Coordinating suppliers worldwide for specialized applications brings its own challenges. Aligning design, sourcing, and production is critical to meeting time-to-market expectations in fast-moving sectors such as cloud infrastructure and generative-AI deployment, where rack designs are refreshed on 12-18 month cycles. Standex Edge’s role increasingly sits at this intersection.

Every OEM should be considering how to balance design priorities such as efficiency, reliability, and cost. No single parameter can be optimized in isolation. Rosano explains: “[Standex Edge’s] goal is to find the sweet spot, from not only our components, but to guide our partners to make those best choices.” This ensures the best architectural choices, with every micro-component pushing the boundaries of what’s possible in data center performance.

The impact of AI

AI adoption is putting unprecedented demand on data centers. According to the International Energy Agency, it’s driving up electricity use in accelerated servers by 30% per year.
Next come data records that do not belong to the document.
Simulation summary

Crystal & Space group & System & Theory & Remark & Result \\
\hline
(100) ScRhAu₂ surface & I4̄m2, no. 119 & thickness t = 4.0 Å & SG4 & - & theoretical bandgap 0.00 eV \\
Hf₆N₂O & P3̄1m, no. 162 & neutral V_Hf, 27-atom simulation cell & r2SCAN & - & electronic density of states near the Fermi level (within about 0.4 eV) 0.574 states/eV per atom \\
Sr3V2O8 & R-3m & Al substituting for V, 12.5% Al & DD-r2SCANH & - & total magnetic moment per cell 2 Bohr magnetons \\
Ni₂In₃ & P3̄m1, no. 164 & Cr_Ni, 1 out of 12 & r2SCAN & - & length of lattice vector a 4.403 Å; unit-cell edge length c 5.335 Å; average distance from the dopant site to its 11 nearest neighbors 2.809 Å; change in average atomic volume 1.795 % \\
HfTiRu & Cmcm, no. 63 & - & r2SCAN & - & heat of formation -0.52 eV/atom \\
ordered CaSn₀.₇₅Ge₀.₂₅N₂ & R3̄m, no. 166 & neutral Caᵢ, 32-atom simulation cell & r2SCAN & - & largest displacement magnitude among host-lattice atoms 1.620 Å \\
(010) YbPtGe surface & Pnma, no. 62 & thickness t = 6.5 Å & r2SCAN+D3(BJ)-ATM & - & specific surface energy 1.57 J/m^2 \\
La₃Pt₃P₂ & - & (001) film, around 8 Å in thickness, indices relative to the ordered structure's axes & optB86b-vdW & - & work function 3.99 eV \\
YbCrO3 & Pnma & - & mTASK & 4f levels left out; 4f moments left out & theoretical widest gap in the density of states around EF 2.068 eV; theoretical energy gap between occupied and unoccupied states 2.068 eV \\
CaNi₃Al₂ & P6/mmm, no. 191 & neutral V_Ca, 36-atom cell, chemical potentials of the pure elements & r2SCAN & - & defect formation energy 2.37 eV \\
K₂SCl₆ & Fm3̄m, no. 225 & - & DD-RSH-CAM & - & theoretical widest gap in the density of states around EF 4.010 eV; theoretical energy gap between occupied and unoccupied states 4.010 eV \\
(110) CdSnBi₂ surface & I4̄2d, no. 122 & thickness t = 7.1 Å & HSE06 & - & theoretical minimum direct band gap 0.608 eV \\
Y3Ir7B2 & C2/m & neutral Y vacancy (20-fold site), 36-atom cell, from the pure elements & r2SCAN & - & defect formation energy 4.44 eV \\
(101̄0) Ni₂Si surface & P6̄2m, no. 189 & thickness t = 11.1 Å & r2SCAN+rVV10 & doubtful: it includes the strain energy of another functional's geometry & specific surface energy 2.59 J/m^2 \\
K₂SrZn₂S₄ & C2/m, no. 12 & - & SevenNet-0+D3(BJ) (machine-learned potential) & - & volume 24.6 Å^3/atom \\
La₈AsSe₄S₃ & R3̄m, no. 166 & neutral V_La (next to 1 As, 2 S and 3 Se), 32-atom simulation cell & HSE06 & - & electronic density of states near the Fermi level (within about 0.4 eV) 0.378 states/eV per atom \\
Cs₄Au₂AsBi & Amm2, no. 38 & neutral V_As, 32-atom simulation cell & r2SCAN+D3(BJ) & - & largest atomic spin magnetic moment 0.049 Bohr magnetons \\
ordered TiAuAl₁.₅Ga₀.₅ & Fmmm, no. 69 & - & r2SCAN & - & volume 15.7 Å^3/atom \\
(112̄0) α-Ga₂O₃ surface & R3̄c, no. 167 & thickness t = 5.0 Å & r2SCAN & - & ionisation energy 7.19 eV \\
Ti₂CoCu & Fm3̄m, no. 225 & - & r2SCAN & - & length of lattice vector a 6.002 Å \\
CrRh₂ & P6₃/mmc, no. 194 & - & PBEsol & - & volume 12.8 Å^3/atom \\
Ba₂CuN₂ & I4/mmm, no. 139 & - & SCAN+rVV10 & - & electronic density of states near the Fermi level (within about 0.4 eV) 0.581 states/eV per atom \\
(100) ZrSi2-type HfGe₂ surface & - & thickness t = 9.5 Å & r2SCAN & doubtful: the cell's symmetry or starting geometry may have kept it from a lower structure & work function 4.57 eV \\
Hf₂InC MAX phase & P6₃/mmc, no. 194 & - & PBEsol & - & electronic density of states near the Fermi level (within about 0.4 eV) 0.262 states/eV per atom \\
(101̄0) MnSe surface & P6₃mc, no. 186 & thickness t = 3.6 Å & r2SCAN+SOC & not the ground state; doubtful: it includes the strain energy of another functional's geometry & specific surface energy 0.38 J/m^2 \\
Y3ScIn4 & P4/mmm & neutral In vacancy (8-fold site), 32-atom cell & r2SCAN & - & electronic density of states near the Fermi level (within about 0.4 eV) 0.622 states/eV per atom \\
Ga3Al2N2As3 & R3m & - & PET-OMAD-S (machine-learned potential) & without LO-TO splitting & highest phonon wavenumber at q = 0 (without LO–TO splitting) 606 cm⁻¹ \\
InGaS3 & P61 & Nb substituting for In, 1 in 6 & r2SCAN & - & total magnetic moment per cell 2 Bohr magnetons; largest atomic spin magnetic moment 1.225 Bohr magnetons \\
Zr₃Au & P4/mmm, no. 123 & - & r2SCAN & - & electronic density of states near the Fermi level (within about 0.2 eV) 0.745 states/eV per atom \\
ordered Ga₀.₂Al₀.₈As₀.₄Sb₀.₆ & I4̄m2, no. 119 & - & HISS & - & theoretical bandgap 1.84 eV \\
ordered Ge₀.₅Si₀.₅O₂ & Pmmm, no. 47 & S_O (next to 3 Ge), 1 out of 32 & GW (G₀W₀@r2SCAN) & - & theoretical widest gap in the density of states around EF 5.177 eV; theoretical energy gap between occupied and unoccupied states 5.177 eV \\
Al₂Sn₂Si₂O₁₁ & P1̄, no. 2 & - & r2SCAN+D3(BJ) & - & direction-averaged hole mass mh (harmonic mean) 3.338 m0 \\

This growth increases pressure on power-conversion efficiency and on architecture tuned for AI processing. A modern GPU training cluster can draw more power in a single rack than an entire row of CPU servers a decade ago, which is why incremental percentage gains in magnetic efficiency translate directly into deployable compute density.

At the same time, AI will likely play an increasing role in transformer design. As in other markets, there are opportunities for AI to streamline the iterative loops of magnetic design winding configuration, Dowell-based AC resistance optimization, core loss prediction with improved Generalized Steinmetz Equation (iGSE) models, and finite-element-based leakage extraction. “Engineering expertise won’t be replaced, but we want AI to help find our customers a faster, better, and higher fidelity solution, which is ultimately our end goal.”

These tools can shorten design cycles. Rosano explains: “Standex Edge is actively deploying R&D, commercial and engineering resources to figure out how to grow alongside this market and develop differentiated products.” However, the experience and judgment of our specialists remain essential to ensure designs meet safety, reliability, and production requirements. This approach will help Standex Edge stay ahead of changing data center demands.